I also used unsalted butter rather then margarine (vegetable fat) and I added a lot more spices then the original recipe called for. On first bake I had already made the above alterations and doubled the spices. And while it was lovely the flavours were very mild, I like my gingerbread to have a little more of a punch. So on second bake through I altered the amount of spices again and while it was still quite mild it really did hit the gingerbread jackpot!
This Old Fashioned Orcadian Gingerbread Loaf is an easy peasy recipe to put together. All you need is one bow, a small saucepan and a wooden spoon and it all comes together. Mix the dry ingredients together in the bowl, gently heat the molasses & butter together till melted. Then allow it to cool a little and add in the eggs. Pour into the mixing bowl of dry ingredients and add in the milk. Pour the batter into your 2 pound loaf tin and bake, eat and repeat. Simple!
Loaves of Love.
You will be rewarded with a sweet, soft, moist gingerbread loaf that slices like a dream. Actually it tastes better the day after baking as it gives time for all the amazing flavours to mature a little. Slathering butter on individual slices is completely optional but still highly recommended. 😉
- 280 grams plain / all purpose flour (2 and ¼ cups)
- 110 grams granulated sugar (1/2 cup + 2 tablespoons)
- 2 teaspoons ground cinnamon
- ½ teaspoon ground allspice
- 2 tablespoons ground ginger
- 1 teaspoon baking soda
- ½ teaspoon salt
- 75 grams unsalted butter (1/3 cup)
- 110 grams dark molasses / black treacle (1/4 cup + 1 tablespoon)
- 2 large eggs lightly beaten
- 240 millilitres unsweetened almond milk (1 cup)
- Preheat your oven to 180C / 350F / Gas mark 4 and lightly grease a 2 pound loaf tin or use a liner like I did.
- In a medium sized mixing bowl add in the flour, sugar, spices, baking soda and salt and give it a gentle mix so everything is well combined.
- In a small saucepan over a low heat add in the butter and molasses / black treacle and very gently heat until the butter is melted into the molasses.
- Give it a few minutes to cool down a little bit and whisk in the lightly beaten eggs.
- Pour this mixture into the dry ingredients and add in the milk.

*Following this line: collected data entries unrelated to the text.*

First-principles data

Within r2SCAN, In3Te2 [R-3m] is found to have a r2SCAN electron-phonon resistivity at 300 K in the lowest-resistivity direction of 27.07 micro-ohm cm, a maximum-to-minimum directional resistivity ratio from the r²SCAN functional of 1.80, an electrical resistivity due to phonon scattering at 77 K, calculated with Ziman's formula and the r2SCAN functional of 7.02 micro-ohm cm, a temperature coefficient of the phonon-limited resistivity at 300 K in r2SCAN of 0.341 % per K, a Drude momentum relaxation time at T = 300 K calculated with r²SCAN of 8.0 fs and an intraband plasma energy at the r2SCAN level of 4.38 eV. As measured, Ag3Ge5P6 (I-43m) has a band gap of 0.76 eV (single crystal, p-type). Within HSE06, Ag3Ge5P6 [I-43m] is found to have a theoretical VBM–CBM gap of 0.93 eV. Within r2SCAN+DMFT at 600 K with a fixed double counting, paramagnetic, from the conductivity under 0.5 eV, Fe4Ni15Ti [P4/mmm] is found to have a DMFT plasma frequency from the optical conductivity below 0.5 eV of 4.63 eV. Within r2SCAN, Ni3P3Ti2 [Pnma] is found to have a magnetic moment per atom of 0.00 μ_B/atom. NbSeTe [R3m] was studied in r2SCAN, where its intermediate principal plasma energy normalized to the largest equals 1, its flat-surface absorptance averaged over the solar spectrum equals 64 %, its visible light transmittance of a film 10 nm thick equals 40 %, its negative of the ratio of the real to the imaginary part of the permittivity at 633 nm equals 0.00, its reflectivity at 633 nm equals 36 % and its reflectance difference between polarizations at 633 nm equals 9 points. B4CrHf [Cmmm] was studied in r2SCAN, where its theoretical VBM–CBM gap equals 0.00 eV. Within r2SCAN, Au3Zr [Pmmn] is found to have a volume of 18.3 Å^3/atom. GaO4V [I-4] was studied in r2SCAN, where its ΔHf equals -2.29 eV atom⁻¹. Within Boltzmann equation in r2SCAN, with Ga's mass set to 27, spinel ZnGa2O4 [Fd-3m] (temperature: 300, grain: 20, mass of: Ga, mass: 27.0) is found to have an average lattice thermal conductivity at 300 K (BTE, r2SCAN) with the atomic mass of one element changed of 23.99 W/m·K, a largest principal value of the r2SCAN BTE lattice thermal conductivity tensor at 300 K with the mass of one element artificially altered of 23.99 W/m·K, a smallest principal component of the lattice thermal conductivity tensor at 300 K from the Boltzmann transport equation with r²SCAN and a modified mass for one element of 23.99 W/m·K, a ratio of κph along the most conductive direction to that along the least conductive at 300 K with one element assigned a different mass (Boltzmann transport, r²SCAN meta-GGA) of 1.00, an isotopically pure average lattice thermal conductivity at 300 K (r2SCAN, BTE, one element's mass changed) of 24.58 W/m·K and a r²SCAN BTE mode-averaged phonon linewidth normalized by frequency at 300 K with mass substitution on one element of 1.20 %. ordered Ta0.5Nb0.5O2 [I4_1/a] was studied in r2SCAN, where its shear modulus equals 96 GPa and its Young's modulus equals 255 GPa. The (100) facet of ordered Mg0.2Cd0.8Te [I-4m2] was studied in r2SCAN+rVV10, where its surface energy σ equals 0.39 J m⁻². Within r2SCAN+DMFT at 600 K with no U on the anions, AlN3Ti2V2 [P6_3/mmc] is found to have an optical spectral weight ratio SW_DMFT/SW_band (0.5 eV cutoff) of 80 %, a light transmittance τv (metal film, thickness 10 nm, DMFT) of 21 %, a share of incident solar energy absorbed by a flat surface in DMFT of 42.9 %, a DMFT-calculated linear absorption coefficient for 5000 nm light of 20.7 per μm, a reflectivity at 5000 nm (DMFT) of 80 % and a paramagnetic gap from the DMFT optics calculation of 0.0 eV. Measurements on AgCd2GaS4 (Pmn21) find a density of 4.7557 g/cm³ (orthorhombic, X-ray density). Within r2SCAN, AgCd2GaS4 [Pmn2_1] is found to have a ρ_calc of 4.69 g/cm^3, a signed distance to the hull of all other phases (positive above) of -1 meV atom⁻¹ and a cohesive energy (E_coh) of 3.18 eV atom⁻¹. Within HSE06, MnO9Sr3Ti2 [P-3m1] is found to have a phonon mean free path at which the normalized cumulative κL reaches 0.5 (BTE with HSE06, T = 300 K) of 4.8 nm and a fraction of the scattering of heat-carrying phonons arising from four-phonon (4ph) processes in an HSE06 Boltzmann transport calculation at 300 K of 13.9 %. ZnCN2 [I-42d] was studied in derived from AMSET without the carriers' screening of phonons (r2SCAN's bands fitted to HSE06's, with spin-orbit coupling), and from the phonons' Boltzmann equation (r2SCAN+rVV10), where its ZT_max (p-type, T = 600 K, κph scaled from 300 K) equals 0.143. Within the bands' velocities (r2SCAN, with PBEsol's spin-orbit correction), ScSn2 [I4_1/amd] is found to have a Drude plasma frequency from r2SCAN, SOC-corrected where applicable of 4.21 eV. Within Meep, on r2SCAN, B2GeMn5 [I4/mcm] is found to have a polarization extinction ratio (PER) of the wire grid at 248 nm of 31.1 dB and a WGP transmission T (λ = 248 nm) of 46 %. AlO3Sb [R3m] was studied in HSE06, where its ΔHf equals -2.08 eV atom⁻¹. In experiments on BaFeO3 (Pm-3m), the saturation moment per atom is 0.7 μB (cubic perovskite, powder, in a saturating field, magnetisation). Within r2SCAN, cubic BaFeO3 [Pm-3m] is found to have a largest site-resolved magnetic moment of 3.29 μB, a saturation magnetic polarisation Js of 0.76 T, an absolute value of the spin polarization at EF of 98 % and a magnetic energy difference ΔE = E_other − EFM (lowest-energy other order) of 14 meV per magnetic atom. GeI2Sc2 [R-3m] (temperature: 900, bands: hse06, carriers: holes, doping: 19) was studied in perturbation theory (r2SCAN), where its optical dielectric constant (AMSET input) equals 11.9. In experiments on CrO5Pb2 (C2/m), the volume is 16.09 Å³/atom (diffraction). Within r2SCAN, phoenicochroite (CrO5Pb2) is found to have a volume of 16.2 Å^3/atom. BaGa2O3S [Imm2] was studied in r2SCANh, where its static dielectric constant κ equals 11.6. Within r2SCANh, Sr3V2O8 [R-3m] (remark: without LO-TO splitting) is found to have a top zone-centre optical mode of 917 cm⁻¹. Within r2SCAN, the (11-20) facet of Mn3Ta [P3m1] is found to have a surface energy σ of 2.22 J m⁻².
Y2Pd3GaSn4 (P-4m2)
functional: DFT-r2SCAN
4d-projected electron count per Y site in the occupied bands: 1.9
barycentre of the filled part of the Y 4d band referenced to the Fermi energy: -2.33 eV
4d-projected electron count per Pd site in the occupied bands: 9.3
barycentre of the filled part of the Pd 4d band referenced to the Fermi energy: -3.57 eV
4s-projected electron count per Ga site in the occupied bands: 1.1
barycentre of the filled part of the Ga 4s band referenced to the Fermi energy: -7.26 eV

Nb2Ru3Pd3 (Pmmm)
functional: DFT-r2SCAN
elastic tensor component C11: 377 GPa
elastic tensor component C12: 175 GPa
elastic tensor component C13: 205 GPa
elastic tensor component C22: 380 GPa
elastic tensor component C23: 201 GPa
elastic tensor component C33: 361 GPa

CrPSe (P213)
functional: DFT-r2SCAN
electric field gradient Vzz at Cr: -0.137 ×10²¹ V/m²
asymmetry parameter of the electric field gradient at Cr: 0.00
absolute value of the nuclear quadrupole coupling constant of chromium: 0.496 MHz
position of the highest-frequency peak in the chromium NQR spectrum: 0.248 MHz
electric field gradient Vzz at P: 13.5 ×10²¹ V/m²
asymmetry parameter of the electric field gradient at P: 0.00

ScTiCu4ZnGa (P4/mmm)
functional: DFT-r2SCAN
DOS(EF): 0.34 per eV per atom

CrRh6Zn5 (Cmmm)
functional: DFT-r2SCAN
DOS(EF): 0.46 per eV per atom

HfCuSiAs (P4/nmm)
functional: DFT-r2SCAN
mean net atomic charge of Hf from Bader analysis: 1.65 e
mean net atomic charge of Cu from Bader analysis: 0.12 e
mean net atomic charge of Si from Bader analysis: -0.64 e
mean net atomic charge of As from Bader analysis: -1.13 e

K3GaS3 (C2/m)
functional: r²SCAN+rVV10
E_hull: 0.0 meV atom⁻¹
cohesive energy: 3.48 eV atom⁻¹
crystal density: 2.40 g/cc

Na3Ce2CrS6 (C2/m)
functional: DFT-r2SCAN
Ce 5d contribution to N(EF) in states per eV per Ce atom: 0.040
Ce 4f contribution to N(EF) in states per eV per Ce atom: 1.56
Cr 3d contribution to N(EF) in states per eV per Cr atom: 0.58
S 3p contribution to N(EF) in states per eV per S atom: 0.053

MgPtAu2O4 (P2/m)
functional: r²SCAN shifted to the HSE06 gap
n(0): 3.02
clamped-ion dielectric permittivity ε(∞): 9.10
index of refraction n for 589 nm light: 2.92
long-wavelength Δn: 0.386
Δn(589 nm): 0.436
lowest photon energy with direct absorption coefficient α_dir ≥ 1 μm⁻¹: 1.49 eV

MgCdS2 (P-4m2)
functional: DFT-r2SCAN
electron effective mass in the ab plane: 0.24 mₑ
electron effective mass along the c axis: 0.25 mₑ

Ti4Ru5Sn (P4/mmm), Sn-119 Moessbauer spectrometry
functional: DFT-r2SCAN
Sn isomer shift δ (vs. CaSnO3 or SnO2): 1.20 mm/s
tin quadrupole splitting Δ: 0.60 mm/s
electric field gradient Vzz at Sn: -7.25 ×10²¹ V/m²
asymmetry parameter of the electric field gradient at Sn: 0.00

Sc4NiRh2Pd (R-3m)
functional: DFT-r2SCAN
first-neighbor distance r(Sc–Rh): 2.73 Å
first-neighbor distance r(Sc–Ni): 2.74 Å
first-neighbor distance r(Sc–Pd): 2.81 Å

C6H5NO4S (P21/c)
functional: r²SCAN+rVV10
mh* along a: 1.2 mₑ
hole effective mass along [010]: 2.5 mₑ

LaPtIn (P-62m)
functional: DFT-r2SCAN
atomic volume: 24.0 Å3/atom

Ga4HCl6 (Pmn2_1)
functional: r²SCAN+rVV10
E_form: -0.99 eV atom⁻¹

Gd5Pb3 (P63/mcm)
functional: DFT-r2SCAN
magnetic moment on the lead atom: -0.14 μB

PtI2Cl2 (Cmmm)
functional: DFT-HSE06
computed smallest valence-to-conduction band separation at the same k-point: 1.39 eV
computed band gap in the presence of spin-orbit coupling: 1.18 eV
computed spin-orbit-corrected direct band-gap energy: 1.29 eV

BaCuScTeS2 (Cmcm)
functional: r²SCAN+rVV10
E_hull: 86 meV atom⁻¹
cohesive energy: 4.86 eV atom⁻¹
crystal density: 4.86 g/cc
E_form (SOC): -1.648 eV atom⁻¹

Cu5AuZnGa2 (Cmc21)
functional: DFT-r2SCAN
mean net atomic charge of Cu from Bader analysis: -0.06 e
mean net atomic charge of Au from Bader analysis: -0.74 e
mean net atomic charge of Zn from Bader analysis: 0.38 e
mean net atomic charge of Ga from Bader analysis: 0.34 e

BaU2Te5 (I4/mcm)
functional: r²SCAN+rVV10
spacing between the uppermost valence band and the next one of like spin: 0.10 eV

Cu3Ga4 (C2/m)
functional: DFT-r2SCAN
plasma frequency ωp: 7.43 eV
root mean square (RMS) electron velocity on the Fermi surface: 9.73 ×10⁵ m/s
bulk resistivity × electron mean free path: 9.34 ×10⁻¹⁶ Ω m²
minimum unscreened plasma frequency: 6.30 eV
max. plasma freq.: 8.06 eV
electrical resistivity times electron mean free path (ρ·λ) for transport along the best axis: 8.28 ×10⁻¹⁶ Ω m²

La5Ag2Zn (I4/mcm)
functional: DFT-r2SCAN
3d-projected electron count per Zn site in the occupied bands: 9.9
barycentre of the filled part of the Zn 3d band referenced to the Fermi energy: -6.99 eV

CaAs3 (P-1)
functional: DFT-r2SCAN
elastic tensor component C45: -6.3 GPa
elastic tensor component C46: 6.4 GPa
elastic tensor component C56: 2.4 GPa

IrIBr6 (C2/m)
functional: r²SCAN+rVV10
interband ε2 at 0.5 eV: 7.1
interband ε2 at 0.75 eV: 4.3
interband ε2 at 1 eV: 3.4
interband ε2 at 1.25 eV: 4.4
interband ε2 at 1.5 eV: 2.4
interband ε2 at 2 eV: 4.6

{"formula": "As4Cd2Sn", "sg": "Pnma, no. 62", "xc": "r2SCAN+rVV10", "occupied As 4s band center relative to the valence band maximum [eV]": -10.92, "number of electrons in occupied 4p states per As atom": 3.8, "occupied As 4p band center relative to the valence band maximum [eV]": -3.07}
{"formula": "AlAsSeZn", "sg": "R3m, no. 160", "xc": "r2SCAN", "occupied As 4p band center relative to the valence band maximum [eV]": -2.20, "number of electrons in occupied 4p states per Se atom": 5.0, "occupied Se 4p band center relative to the valence band maximum [eV]": -2.93}
{"formula": "Br2Pb3Po2", "sg": "C2/m, no. 12", "xc": "r2SCAN+rVV10", "occupied Br 4p band center relative to the valence band maximum [eV]": -3.20}
{"formula": "AgCl8Ga2Tl", "sg": "R-3, no. 148", "xc": "r2SCAN+rVV10", "occupied Ga 4s band center relative to the valence band maximum [eV]": -8.50, "number of electrons in occupied 4p states per Ga atom": 1.5, "number of electrons in occupied 3p states per Cl atom": 5.4, "occupied Cl 3p band center relative to the valence band maximum [eV]": -2.35}
{"formula": "CeFeI6", "sg": "P-31m, no. 162", "xc": "r2SCAN+U+rVV10", "occupied I 5p band center relative to the valence band maximum [eV]": -1.59}
{"formula": "Br6CaRbU", "sg": "P-31c, no. 163", "xc": "r2SCAN+U", "occupied Br 4p band center relative to the valence band maximum [eV]": -3.29}
{"formula": "Cs2Ga6Ge3Te14", "sg": "P-3m1, no. 164", "xc": "r2SCAN+rVV10", "occupied Ge 4s band center relative to the valence band maximum [eV]": -8.27, "number of electrons in occupied 4p states per Ge atom": 2.4, "number of electrons in occupied 5s states per Te atom": 1.7, "occupied Te 5s band center relative to the valence band maximum [eV]": -10.79, "number of electrons in occupied 5p states per Te atom": 4.3, "occupied Te 5p band center relative to the valence band maximum [eV]": -2.29}
{"formula": "GeSbTe", "sg": "Pnna, no. 52", "xc": "r2SCAN+rVV10", "occupied Sb 5p band center relative to the valence band maximum [eV]": -2.57, "number of electrons in occupied 5s states per Te atom": 1.8, "occupied Te 5s band center relative to the valence band maximum [eV]": -10.77, "number of electrons in occupied 5p states per Te atom": 4.2, "occupied Te 5p band center relative to the valence band maximum [eV]": -2.26}
{"formula": "Cl6HgTl2Zn", "sg": "C2/m, no. 12", "xc": "r2SCAN+rVV10", "occupied Zn 3d band center relative to the valence band maximum [eV]": -5.46, "number of electrons in occupied 3p states per Cl atom": 5.6, "occupied Cl 3p band center relative to the valence band maximum [eV]": -1.83}
{"formula": "Tl5Se2Br", "sg": "I4/mcm", "xc": "r2SCAN+rVV10", "occupied Br 4p band center relative to the valence band maximum [eV]": -3.29}
{"formula": "Cl6CsHgLa", "sg": "P-31c, no. 163", "xc": "r2SCAN+rVV10", "occupied Hg 5d band center relative to the valence band maximum [eV]": -4.83, "number of electrons in occupied 3p states per Cl atom": 5.6, "occupied Cl 3p band center relative to the valence band maximum [eV]": -1.21}
{"formula": "Ga3PTe3", "sg": "Cm, no. 8", "xc": "r2SCAN+rVV10", "occupied Te 5s band center relative to the valence band maximum [eV]": -11.67, "number of electrons in occupied 5p states per Te atom": 4.2, "occupied Te 5p band center relative to the valence band maximum [eV]": -3.30}
{"formula": "Ba3Bi3Ga", "sg": "Cmce, no. 64", "xc": "r2SCAN+rVV10", "occupied Bi 6s band center relative to the valence band maximum [eV]": -10.20, "number of electrons in occupied 6p states per Bi atom": 4.4, "occupied Bi 6p band center relative to the valence band maximum [eV]": -1.46}
{"formula": "Ag2CdSSnTe3", "sg": "Cm, no. 8", "xc": "r2SCAN+rVV10", "occupied S 3p band center relative to the valence band maximum [eV]": -3.56}
{"formula": "vacancy-ordered double perovskite Cs2SnCl6", "sg": "Fm-3m", "xc": "r2SCAN+rVV10", "occupied Cl 3p band center relative to the valence band maximum [eV]": -1.12}
{"formula": "KTlCdBr4", "sg": "P21/m", "xc": "r2SCAN+rVV10", "occupied Cd 4d band center relative to the valence band maximum [eV]": -7.17, "number of electrons in occupied 4p states per Br atom": 5.6, "occupied Br 4p band center relative to the valence band maximum [eV]": -1.23}
{"formula": "Cd3In2Te6", "sg": "C2, no. 5", "xc": "r2SCAN+rVV10", "occupied Te 5s band center relative to the valence band maximum [eV]": -10.77, "number of electrons in occupied 5p states per Te atom": 4.7, "occupied Te 5p band center relative to the valence band maximum [eV]": -2.08}
{"formula": "K3In3SnS8", "sg": "R-3m", "xc": "r2SCAN+rVV10", "occupied Sn 5s band center relative to the valence band maximum [eV]": -7.14, "number of electrons in occupied 5p states per Sn atom": 2.0, "number of electrons in occupied 3p states per S atom": 4.8, "occupied S 3p band center relative to the valence band maximum [eV]": -1.65}
{"formula": "I2PbY2", "sg": "P-3m1, no. 164", "xc": "r2SCAN+rVV10", "occupied I 5p band center relative to the valence band maximum [eV]": -4.06}
{"formula": "Cl2HgITl", "sg": "P21/m, no. 11", "xc": "r2SCAN+rVV10", "occupied I 5p band center relative to the valence band maximum [eV]": -1.01, "number of electrons in occupied 3p states per Cl atom": 5.5, "occupied Cl 3p band center relative to the valence band maximum [eV]": -1.73}
{"formula": "Br6CuHgTl2", "sg": "C2/m, no. 12", "xc": "r2SCAN+U+rVV10", "occupied Hg 5d band center relative to the valence band maximum [eV]": -6.30, "number of electrons in occupied 4p states per Br atom": 5.4, "occupied Br 4p band center relative to the valence band maximum [eV]": -1.91}
{"formula": "AgLi3Te6Th2", "sg": "C2/m, no. 12", "xc": "r2SCAN+rVV10", "occupied Te 5s band center relative to the valence band maximum [eV]": -10.44, "number of electrons in occupied 5p states per Te atom": 4.7, "occupied Te 5p band center relative to the valence band maximum [eV]": -2.06}
{"formula": "AuBaTe3Y", "sg": "P21/m, no. 11", "xc": "r2SCAN+rVV10", "occupied Te 5s band center relative to the valence band maximum [eV]": -11.08, "number of electrons in occupied 5p states per Te atom": 4.8, "occupied Te 5p band center relative to the valence band maximum [eV]": -2.57}
{"formula": "Br2Cl4GdRb3", "sg": "C2, no. 5", "xc": "r2SCAN+rVV10", "occupied Br 4p band center relative to the valence band maximum [eV]": -0.57, "number of electrons in occupied 3p states per Cl atom": 5.6, "occupied Cl 3p band center relative to the valence band maximum [eV]": -1.25}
{"compound": "kyanite-type Al2GeO5", "method": "HSE06", "theoretical minimum direct energy gap [eV]": 6.16, "theoretical band gap in the presence of spin-orbit coupling [eV]": 6.08, "ρ_calc [g cm⁻³]": 4.43, "energy relative to competing phases [meV per atom]": -17}
{"compound": "TlIn2O6H3", "space_group": "Pmn2_1", "method": "HSE06+D3", "theoretical minimum direct energy gap [eV]": 2.75, "theoretical band gap in the presence of spin-orbit coupling [eV]": 2.74, "ρ_calc [g cm⁻³]": 7.26, "energy relative to competing phases [meV per atom]": 5}
{"compound": "V4Sn3O16", "space_group": "P-1", "method": "HSE06", "theoretical minimum direct energy gap [eV]": 4.03, "theoretical band gap in the presence of spin-orbit coupling [eV]": 4.02}
{"compound": "ZrIn4S8", "space_group": "R3m", "method": "HSE06", "theoretical minimum direct energy gap [eV]": 1.96}
{"compound": "BiI3O9", "space_group": "P2_1/c", "method": "HSE06", "theoretical minimum direct energy gap [eV]": 4.25, "theoretical band gap in the presence of spin-orbit coupling [eV]": 3.90}
{"compound": "NaMnGe2O6", "space_group": "C2/c", "method": "HSE06", "theoretical minimum direct energy gap [eV]": 2.78, "ρ_calc [g cm⁻³]": 4.52}
{"compound": "Mo3W4Se24S14", "space_group": "P3", "method": "HSE06+D3", "theoretical minimum direct energy gap [eV]": 1.76, "theoretical band gap in the presence of spin-orbit coupling [eV]": 1.68, "ρ_calc [g cm⁻³]": 4.86, "energy relative to competing phases [meV per atom]": 87}
{"compound": "Al4ThC4", "space_group": "I4/m", "method": "r²SCAN", "theoretical minimum direct energy gap [eV]": 0.57}
{"compound": "Ti2CeO6", "space_group": "C2/m", "method": "HSE06", "theoretical minimum direct energy gap [eV]": 3.84, "observed": "band gap = 2.7 eV"}
{"compound": "ScRbTe2O8", "space_group": "P2/c", "method": "HSE06", "theoretical minimum direct energy gap [eV]": 3.27}
{"compound": "Mg2AsN3", "space_group": "Cc", "method": "HSE06", "theoretical minimum direct energy gap [eV]": 3.88, "theoretical band gap in the presence of spin-orbit coupling [eV]": 3.85, "ρ_calc [g cm⁻³]": 3.83, "energy relative to competing phases [meV per atom]": 58}
{"compound": "Ge3Te2Se", "space_group": "P-3m1", "method": "HSE06", "theoretical minimum direct energy gap [eV]": 0.42}
{"compound": "HfTiO4", "space_group": "P2/c", "method": "HSEsol", "theoretical minimum direct energy gap [eV]": 5.14, "ρ_calc [g cm⁻³]": 7.89, "energy relative to competing phases [meV per atom]": 13, "observed": "HfTiO4 (Pbcn): density = 7.21 g/cm³"}
{"compound": "ZnO", "space_group": "F-43m", "method": "HSE06", "theoretical minimum direct energy gap [eV]": 2.40, "observed": "band gap = 3.27 eV (zinc blende)"}
{"compound": "Ba2Mg2Zn2B3As4N3", "space_group": "P-1", "method": "HSE06", "theoretical minimum direct energy gap [eV]": 0.97, "theoretical band gap in the presence of spin-orbit coupling [eV]": 0.86}
{"compound": "Al2Ge2O7", "space_group": "P-1", "method": "HSE06", "theoretical minimum direct energy gap [eV]": 5.35}
{"compound": "orthorhombic BiSbSe3", "space_group": "Pnma", "method": "HSE06", "theoretical minimum direct energy gap [eV]": 1.45, "theoretical band gap in the presence of spin-orbit coupling [eV]": 1.00}
{"compound": "La2O2(CO3) (lanthanum dioxide carbonate)", "space_group": "C2/c", "method": "HSE06", "theoretical minimum direct energy gap [eV]": 5.48}
{"compound": "Mo3CaSe4", "space_group": "P-1", "method": "HSE06", "theoretical minimum direct energy gap [eV]": 1.78, "theoretical band gap in the presence of spin-orbit coupling [eV]": 1.69}
{"compound": "ZnGeP2 (zinc germanium diphosphide)", "space_group": "P-4m2", "method": "r2SCAN+rVV10", "theoretical minimum direct energy gap [eV]": 0.63, "observed": "ZnGeP2 (phase not stated): smallest direct gap = 2.46 eV (120 K, thermoreflectance)"}
{"compound": "Rb3Y4Cu6O4I13", "space_group": "Pmma", "method": "HSE06", "theoretical minimum direct energy gap [eV]": 3.41, "theoretical band gap in the presence of spin-orbit coupling [eV]": 3.23}
{"compound": "C4HB3N3", "space_group": "R-3m", "method": "HSE06", "theoretical minimum direct energy gap [eV]": 3.99}
{"compound": "SiS2 (silicon(IV) sulfide)", "space_group": "C2/c", "method": "HSE06", "theoretical minimum direct energy gap [eV]": 2.97}
{"compound": "GaPaO4", "space_group": "I41/a", "method": "HSE06", "theoretical minimum direct energy gap [eV]": 4.74, "theoretical band gap in the presence of spin-orbit coupling [eV]": 4.58, "ρ_calc [g cm⁻³]": 8.55, "energy relative to competing phases [meV per atom]": 0}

Then carefully mix it all together to form a light in colour pourable batter.
- Pour the batter into your prepared tin and pop it into your hot oven.
- I have a notoriously slow oven so it took 50 minutes to bake through but check it at the 35 minute mark to see if its done. Insert a pick and it should come out clean.
- Once baked through take it out of the oven but leave it in its tin to cool for 10 minutes then transfer it to a wire rack to fully cool down.
- Slice and enjoy.
- I have found this loaf freezes well for at least 2 months.
Original recipe by Ms Groat of Orphir is called Grandmas Gingerbread can be found in the ‘Recipes from the Orkney Islands’ page 85.